Weeks are planning cadence; checkboxes follow the latest commits and ROADMAP.
Phase 1: foundation (~weeks 1–2)
Goal: core document pipeline + basic generation loop.
Week 1 (infrastructure)
- Monorepo setup (done)
- PostgreSQL + pgvector (done, 2025-09-08)
- NextAuth baseline (done, 2025-09-08)
- File upload + MinIO / S3 (done, 2025-09-08)
- Current focus: PDF / TXT parsing (Node.js)
- Chunking and anchor model
Week 2 (selection & generation)
- PDF.js reader, text selection, segment management
- BullMQ queue wiring
- Baseline AI translation and summaries
- Embeddings + similarity retrieval, review UI for outputs
- Folder organization (done, 2025-09-08)
Phase 2: feature depth (~weeks 3–4)
Goal: advanced document capabilities + exam MVP.
Week 3: PPTX, OCR (Python sidecar), two-column paper layout, tables / equations, vector sidebar, exports (Markdown, CSV, Anki, etc.).

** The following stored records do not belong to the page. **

First-principles data

| crystal | case | method | remark | core-level Ru 3d5/2 binding-energy shift (relative to the substrate's own line) [eV] |
|---|---|---|---|---|
| bare RuAl(110) | surface Ru atom (bonded to 6 Al and 4 Ru, and to Si of the adsorbate; level with the adsorbate-free surface's top heavy atom) beside intact adsorbed Si(OEt)4, coverage 1.00 per nm² | PBEsol ΔSCF on r2SCAN+rVV10 geometries | its lab check passed, but had no case like this; at best metastable, as a reacted form is lower | 0.04 |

First-principles data

[DFT (r2SCAN)] Pt3Al (space group Pm-3m), -1.6% biaxial strain in the (110) plane: V/N = 14.5 Å^3/atom
[hybrid DFT (HSE06)] Pt3Se (space group Cmcm), at 12 GPa (remark: doubtful: it relaxed to a cell whose proportions differ from the given one's by over 8%): V/N = 15.7 Å^3/atom
[hybrid DFT (HSE06)] Cu2UF6 (space group P321): V/N = 13.0 Å^3/atom
[DFT (r2SCAN)] ordered LuTe0.5S0.5 (space group R-3m): V/N = 23.2 Å^3/atom
[DFT-PBEsol] ordered In0.5Al1.5O3 (space group C2/m): V/N = 10.8 Å^3/atom
[PET-OMAD-S (machine-learned potential)] HfZr5N5 (space group C2/m): V/N = 12.8 Å^3/atom
[DFT (r2SCAN)] MgYCu2 (space group P63/mmc), at 5 GPa: V/N = 17.5 Å^3/atom
[DFT (r2SCAN)] Pt2Pd3Si4 (space group P3m1), at 5 GPa: V/N = 15.6 Å^3/atom
[PET-OMat-S (machine-learned potential)] Lu2IrCrO8 (space group Cmmm): V/N = 12.4 Å^3/atom
[DFT-PBEsol] La6TiNbBi10 (space group P-31m): V/N = 28.6 Å^3/atom
[DFT-PBEsol] La4Hf2O (space group I4/mmm): V/N = 27.9 Å^3/atom
[r2SCAN+rVV10] MnGeSe4 (space group C2/m), spins alternating (010) planes: V/N = 22.0 Å^3/atom
[DFT-PBEsol] In2S2Te (space group Immm): V/N = 26.8 Å^3/atom
[GFN1-xTB (tight binding)] C6GeSi5 (space group P3m1): V/N = 11.9 Å^3/atom
[vdW-DF] ordered In0.2Ga0.8P0.4As0.6 (space group Imm2): V/N = 25.3 Å^3/atom
[DFT (r2SCAN)] Mg8TiSi3Se16 (space group Pm): V/N = 23.6 Å^3/atom
[DFT-PBEsol] Ti3S5 (space group C2/c): V/N = 17.3 Å^3/atom
[DFT (LDA)] TlNa4Cl5 (space group Immm): V/N = 22.6 Å^3/atom
[DFT-PBEsol] Lu2Si2Se7 (space group C2/m): V/N = 26.8 Å^3/atom
[DFT-PBEsol] Cu3AgHf2S4Se2 (space group P1): V/N = 20.9 Å^3/atom
[DFT-PBEsol] CuSnBiSb (space group Pm): V/N = 30.2 Å^3/atom
[DFT (LDA)] wurtzite indium antimonide: V/N = 33.1 Å^3/atom [experimental value: InSb (F-43m): volume = 34.12 Å³/atom (diffraction)]
[MACE-MPA-0 (machine-learned potential)] Lu6Al2O (space group Fm-3m): V/N = 22.6 Å^3/atom
[hybrid DFT (HSE06)] BaAg2GeSSe3 (space group Cm): V/N = 26.3 Å^3/atom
DFT results

Si7 Sn3 (space group I4̄m2) / LDA / volume per atom 23.5 Å³ per atom
Ba4 S1 Se3 (space group Cmmm), +1.2% isotropic strain within the (100) plane / r²SCAN+SOC / volume per atom 36.4 Å³ per atom
CsCl-type InLa / r²SCAN-L / volume per atom 31.0 Å³ per atom
Al2 As1 In2 N2 P1 (space group Pmm2) / LDA / volume per atom 17.3 Å³ per atom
First-principles data

PET-OMat-S (machine-learned potential) run on TiZn2Ga (P4/mmm) finished: energy of formation = -0.34 eV/atom
GW (G₀W₀@PBEsol) run on Mg5CdTe6 (P31m) finished: calculated band gap = 3.18 eV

Simulation summary

We ran r2SCAN-D4/SMD//B3LYP-D4 with no outer waters on the aqueous conversion of [Cu(NO3)2(H2O)4] (octahedral, doublet, ligand bound by 2 O) to [Cu(NO3)2(H2O)3] (square pyramidal, doublet, ligand bound by 2 O) (balanced by liquid water; ligand, in any protonation state: nitrate) (remark: not checked against measurements) and found that its standard Gibbs free energy change at 25 °C is -7.6 kJ/mol.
First-principles data

rev-vdW-DF2 predicts that BiSb$_{3}$Se$_{2}$Te$_{4}$ [R3m] (remark: doubtful: the gap is so narrow that the bands may be crossed or inverted) has a theoretical E$_{g}$ (direct) of 0.111 eV.
PBE0 predicts that Zn$_{6}$SSe$_{5}$ [Cm] has a theoretical E$_{g}$ (direct) of 3.057 eV.
PBE0@PBE predicts that In$_{2}$PAs [P3m1] has a theoretical E$_{g}$ (direct) of 1.373 eV.
PBE+D3 predicts that InGa$_{2}$AlO$_{6}$ [R3] has a theoretical E$_{g}$ (direct) of 2.568 eV.
As measured, unstrained SnSe2 (CdI2 type (C6), P-3m1) has a smallest direct gap of 1.62 eV (direct transition, optical absorption). HSE06@PBE gives 1T-stannic selenide (-2.25% uniaxial deformation along [1-100]) a theoretical E$_{g}$ (direct) of 1.688 eV.
rev-vdW-DF2 predicts that CdSnO$_{2}$ [P2$_{1}$/m] has a theoretical E$_{g}$ (direct) of 1.114 eV.
r²SCAN+rVV10 gives MoSeTe [P3m1] a theoretical E$_{g}$ (direct) of 0.732 eV.
Experiment gives SiO2 (P42/mnm) an optical gap of 8.75 eV (single crystal, 290 K, optical absorption threshold). DFT (LDA) predicts that α-cristobalite silicon(IV) oxide has a theoretical E$_{g}$ (direct) of 6.979 eV.
DFT-r2SCAN gives a nanosheet of SnSiS$_{2}$Se$_{2}$ a theoretical E$_{g}$ (direct) of 0.961 eV.
As measured, Ga2AlN3 (alloy, P63mc) has a band gap of 4.09 eV (film, photoluminescence peak). B3LYP predicts that Ga$_{2}$AlN$_{3}$ [P3m1] (-1.5% uniaxial deformation along [11-20]) has a theoretical E$_{g}$ (direct) of 4.257 eV.
As measured, unstrained V2O5 (Pmmn) has a smallest direct gap of 2.3 eV (powder, diffuse reflectance). DFT (LDA) gives divanadium pentoxide [C2/c] (with the lattice vectors of Ta$_{2}$O$_{5}$) a theoretical E$_{g}$ (direct) of 1.544 eV.
TPSS gives a sheet of InGaS2 (on the lattice of InGaSe2) a theoretical E$_{g}$ (direct) of 1.357 eV.
Experiment gives unstrained YbMg2Bi2 (P-3m1) a band gap of 0.3 eV (powder, thermal gap from Arrhenius fit of intrinsic resistivity). DFT-HSE06 gives YbMg2Bi2 [P-3m1] (-2.4% biaxial strain in the (0001) plane) (remark: 4f levels left out) a theoretical E$_{g}$ (direct) of 1.078 eV.
DFT-PBEsol gives rubidium hexaiodostannate(IV) [Fm-3m] (remark: doubtful: the gap is so narrow that the bands may be crossed or inverted) a theoretical E$_{g}$ (direct) of 0.030 eV.
HSE06@PBE gives In2AlSb3 [C2221] (on the lattice of Ga2AlSb3) a theoretical E$_{g}$ (direct) of 1.535 eV.
PW91 gives a sheet of Bi2Te2S a theoretical E$_{g}$ (direct) of 1.206 eV.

Computed values

monoclinic MgHgTeSe (Pm, No. 6) / r2SCAN / bulk modulus: 43 GPa
hexagonal YAu2In (P63/mmc, No. 194) / PBEsol / bulk modulus: 108 GPa
tetragonal Mg4RhNi (P4/mmm, No. 123) / PBEsol / bulk modulus: 66 GPa
hexagonal Ti4AuAsN2 (P-6m2, No. 187) / PBEsol / bulk modulus: 193 GPa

DFT results

## ilmenite-type NiMnO3 [R-3]
r²SCAN+U results
volume: 9 Å³ per atom

## Te6ICl2 [Cm]
r²SCAN+rVV10 results
volume: 34 Å³ per atom

## sodium chromium sulfide NaCr5S8 [P2/m]
r²SCAN results
volume: 18 Å³ per atom

## potassium iron vanadium fluoride K2FeVF6 [Fm-3m]
r²SCAN results
volume: 14 Å³ per atom

## Na2ZrF6 [Fm-3m]
HSE06 results
volume: 16 Å³ per atom
measured: Na2ZrF6 (P21/c): volume = 13.34 Å³/atom (diffraction)

## GdCuAu intermetallic [Imm2]
r²SCAN results
volume: 20 Å³ per atom

## Cs2NbSn5 intermetallic [Cmcm]
r²SCAN results
volume: 43 Å³ per atom

## magnesium selenide MgSe [P4_2/mnm]
HSEsol results
volume: 27 Å³ per atom

## HgZnGeS4 [P-42c]
HSE06 results
volume: 24 Å³ per atom

## Mg5N2S2 [P-3m1]
r²SCAN results
volume: 16 Å³ per atom

## RhSiP [Pmn2_1]
r²SCAN results
volume: 15 Å³ per atom

## thallium iodide TlI [I4_1md]
r²SCAN+rVV10 results
volume: 41 Å³ per atom
measured: TlI (Pm-3m): volume = 36.99 Å³/atom (diffraction)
Calculated properties

Calculations on chalcopyrite CuGaS2 (I-42d) with DFT (r2SCAN) yield a net magnetic moment μ of 0.00 μB per atom.

Calculations on Br1 Ge2 I7 Li4 (Pm, No. 6) with DFT (r2SCAN) yield a net magnetic moment μ of 0.00 μB per atom.

Calculations on Ca1 Mg3 Ni2 (P6/mmm, No. 191) with DFT-PBEsol yield a net magnetic moment μ of 0.00 μB per atom.

Calculations on Ca1 Cs2 O6 Te2 (R$\bar{3}$m, No. 166) with r²SCAN+rVV10 yield a net magnetic moment μ of 0.00 μB per atom.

Simulation summary

Boltzmann equation in the hybrid HSE06 run on tetragonal Cd2SnGeP4 (space group I-4) finished: wave-like tunneling fraction of κL at 300 K from the Boltzmann transport equation with HSE06 = 0.00 %, ratio of κL along the most conductive direction to that along the least conductive at 300 K (Boltzmann transport, HSE06) = 1.06, lowest directional lattice thermal conductivity at 300 K from the Boltzmann transport equation with HSE06 = 14.91 W m-1 K-1, HSE06 mean relative line width of the phonon modes at 300 K from the Peierls-Boltzmann equation = 0.60 %, average lattice thermal conductivity at 300 K (HSE06) = 15.5 W m-1 K-1
DFT (r2SCAN) run on orthorhombic Ba8Pt5 (space group Amm2) finished: middle principal plasma frequency normalised by the highest = 0.88, total solar absorptance of a smooth, flat surface = 55 %, daylight transmittance at a film thickness of 10 nm = 59 %, plasmonic quality factor −ε1/ε2 at 633 nm = 0.02, R at 633 nm = 35 %, ΔR between polarizations at 633 nm = 9 points
DD-r2SCANH run on orthorhombic Sc2TiO5 (space group Pnma) finished: calculated energy band gap = 5.5 eV
DFT (r2SCAN) run on monoclinic Sr2La2Cr3MoO12 (space group C2/m), (20-3) face finished: γ_surf = 1.5 J m-2
r2SCAN+U run on double perovskite strontium copper tellurate finished: formation enthalpy = -2.1 eV per atom
r2SCAN+rVV10 run on triclinic MgP4O6Cl10 (space group P-1) finished: ρ = 2.13 g cm⁻³, energy above the lowest-energy combination of other phases = -16 meV/atom, cohesive energy per atom = 3.85 eV per atom [expt.: density 2.04 g/cm³ (single crystal, X-ray density, X-ray diffraction)]
PBEsol+DMFT at 600 K with no U on the anions run on α-sodium ferrite (space group R-3m) finished: DMFT absorption onset (α = 5 μm⁻¹) in the insulating state = 3.7 eV, absorption coefficient at a wavelength of 633 nm from dynamical mean-field theory = 0.0 per μm, R(633 nm) from DMFT = 9 %, paramagnetic band gap in the DMFT optical calculation = 3.3 eV, solar-weighted absorptance of the 200-nm-thick insulator film from dynamical mean-field theory = 1 %
DFT (r2SCAN) run on chalcopyrite copper indium diselenide (space group I-42d), (111) face finished: γ_surf = 0.5 J m-2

DFT results

Compound; Symmetry; System; Theory; Result
CaCu3O4; Cmmm; -1% [010] uniaxial strain; r2SCAN; net magnetization 0.12 μB/atom
CB4Cl6O; R3m; -; rVV10; lowest optical phonon frequency at Γ (imaginary shown as negative) 32.56 cm⁻¹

Simulation summary

At the r²SCAN level, the (100) facet of SrCaGe (strontium calcium germanide) in P4/nmm (17.1 Å thick film) shows an ionization energy of 2.88 eV.
At the BLYP level, In-site Al in wurtzite InAs (25% Al doping) shows a calculated gap between filled and empty levels of 0.078 eV.
According to HSE03, the (110) surface of pyrite PdN2 in Pa-3 (5.1 Å film) has a calculated band gap of 0.00 eV.
At the AM05 level, Ag3AuAl4O8 (silver gold aluminum oxide) in Imm2 (remark: doubtful: it includes the strain energy of another functional's geometry) shows an energy of mixing from AgAlO2 and AuAlO2 in the P63/mmc structure of -6.245 meV/atom.
According to PBEsol, Ti-site Zr (site 1 of 2) in Ti2AlC (titanium aluminum carbide) in R3m (sublattice concentration 1/14) has a density of states within about 0.4 eV of the Fermi level of 0.450 states/eV per atom.
At the LDA level, the neutral W vacancy (site 3 of 3) in VW5N6 (vanadium tungsten nitride) in P-6m2 (48-site supercell, all Δμ = 0 relative to the elemental phases) (remark: doubtful: it includes the strain energy of another functional's geometry) shows a formation energy of 0.01 eV.
According to r²SCAN, BaMg2Sn2 intermetallic in P4/nmm has a volume of 29.4 Å³ per atom.
According to MACE-MPA-0 (machine-learned potential), Y5Bi4Sb (yttrium bismuth antimonide) in Immm has a volume of 31.6 Å³ per atom.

According to PBE+D3(BJ), Cd3HgS2Se2 (Pmm2) has a lowest zone-center optical phonon frequency (negative if imaginary) of 24.24 cm^-1. According to GGA-PBE, β-tin nitride (P63/m) has a lowest zone-center optical phonon frequency (negative if imaginary) of 54.85 cm^-1.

{"formula": "calcium magnesium silicide (010) surface", "sg": "Pnma", "case": "4.4 Å thick layer", "xc": "revPBE+D3(BJ)", "electron work function [eV]": 2.70}
{"formula": "CoIr", "sg": "C2/m", "xc": "DFT (PBEsol)", "remark": "doubtful", "total magnetic moment per atom [μ_B/atom]": 0.48}
{"formula": "ReIrLi2O6", "sg": "R3", "case": "point defect Ir_Li^0 (site 1 of 2), 40 atoms per supercell, pure elements as reference", "xc": "DFT (PBEsol)", "remark": "doubtful", "E_form [eV]": 5.14}
{"formula": "SnScSbTe4", "case": "neutral Te vacancy (next to 3 Sb) in a sheet, 28-atom cell", "xc": "DFT-LDA", "remark": "doubtful", "electron work function [eV]": 4.43}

| Crystal | System | Method | Remark | Core-level Zr 3d binding-energy shift (relative to the perfect crystal) [eV] | Initial-state part of the Zr 3d shift (relative to the perfect crystal) [eV] | Final-state (screening) part of the Zr 3d shift (relative to the perfect crystal) [eV] |
|---|---|---|---|---|---|---|
| baddeleyite (zirconium dioxide) | C_O-V_O, charge 0, on the O site with 3 Zr at 2.05 to 2.16 Å and the O site with 4 Zr at 2.15 to 2.27 Å, atom: Zr with 5 O at 2.07 to 2.32 Å and 1 C at 2.09 Å, 2.1 Å from the defect | r2SCAN ΔSCF | such values missed their lab check, which had only other elements | -1.19 | -0.84 | -0.35 |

First-principles data

Q: What does HSE06+D3 give for C4H6N2S2Ge [Pmmn, no. 59]?
A: The cell length a is 7.572 Å, the b-axis lattice constant is 9.835 Å, the c lattice constant is 5.628 Å, the mass density is 1.734 g/cc and the mean nearest-neighbor separation is 1.230 Å.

AlNi₇Ge₂ (#139), +1.5% (001) biaxial strain by PBEsol => calculated band gap 0.0 eV
C₁₆H₄F₆P₂Te₂ (#2) by HSE06+D3 => electron effective mass 4.63 electron masses
Cd4SSe3 (Pmm2) by HSE06 => formation energy -0.8 eV per atom
KMnVF6 (P312), -2% biaxial strain in the (0001) plane by CHGNet 0.3.0 (machine-learned potential) => volume 17 Å³ per atom
C₄H₈N₂O₃ (#4), under 2 GPa pressure by HSE06+BSE => binding energy of the lowest direct exciton 2.735 eV, energy of the lowest bright exciton 5.232 eV, refractive index at 589 nm with excitons 1.746
Hf4CoNi3Si4 (Pmm2) by PBEsol => lowest optical phonon at the zone centre (negative if imaginary) 21.44 cm⁻¹
GaBN2 (P-4m2), -1% uniaxial strain along [110] by SCAN+rVV10 => calculated band gap 3.4 eV
niobium(III) nitride (NbN) (#63) by RPA@r²SCAN => formation energy -1.0 eV per atom; vs observed: NbN (phase not stated): formation enthalpy -56.2 kcal/mol (298 K)
LuS₂ (#12) by r²SCAN+D3(BJ) => formation energy -2.0 eV per atom
MgVRh2 (Fm-3m) by PBEsol => magnetic moment 0.1 μB per atom
Mn₂Rb₄O₅ (#15) by PBE+U => largest spin moment on one atom 3.900 μB
VHf₆Sb₂ (#189), under 1.5 GPa pressure by r2SCAN => volume 21 Å³ per atom
VTaSi₂As₂ (#99), +2.4% (110) biaxial strain by PET-OMAD-S (machine-learned potential) => volume 16 Å³ per atom
In3GaBAs5 (R3m) by PBEsol => density of states within about 0.2 eV of the Fermi level 0.056 states/eV per atom
Ni₃IrCa₂P₄ (#115) by BEEF-vdW (remark: doubtful: it includes the strain energy of another functional's geometry) => formation energy -0.8 eV per atom
Lu₂SSe₂ (#5) by PBEsol+D3(BJ) => electron effective mass 0.35 electron masses
Au2HfSe3 (C2/m) by HSE06 => volume 24 Å³ per atom
bismuth diselenide (BiSe₂) (#12), -0.75% (001) biaxial strain by HSE06+D3(BJ) => calculated smallest direct gap 1.345 eV
Al₄NiCoAg₂ (#99) by PBEsol => formation energy -0.4 eV per atom
C₂HCl₅ (#62), under 2 GPa pressure by HSE06+D3 => lattice constant a 10.23 Å, lattice constant b 10.16 Å, lattice constant c 5.881 Å, density 2.198 g/cm³, mean distance to the nearest neighbour 1.558 Å, shortest distance from C to its first shell of neighbours 1.089 Å
ZnIr₃V₂ (#123), under 3 GPa pressure by r2SCAN => volume 14 Å³ per atom
Ag₄V (#12) by HSE12s => magnetic moment 0.0 μB per atom
Ni2In5 (C2/m) by HSE06 => volume 21 Å³ per atom
C₂₆H₂₆S₂ (#2), under 2 GPa pressure by DD-r²SCANH => calculated smallest direct gap 3.749 eV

Week 4: exam blueprints, evidence-based item generation, player with timers, auto grading + rubrics, performance analysis and wrong-answer coaching.
Phase 3: production readiness (~weeks 5–6)
Goal: security, performance, deployment.
Week 5: academic integrity policy, end-to-end auditing, RBAC, cost/token budgets, encryption/privacy, compliance reporting.
Week 6: OpenTelemetry, caching/perf, Docker/K8s manifests, CI/CD, error tracking/alerts, production deployment templates.
Next actions (excerpt)
- Implement PDF text extraction (PDF.js or pdf-parse, etc.)
- PPTX parsing approach (dedicated library / server conversion)
- TXT encoding detection and reads
- Chunking strategy and anchor model design
- Preprocessing orchestration aligned with queue job taxonomy
Update this curated page after each major delivery to reflect progress and schedule shifts.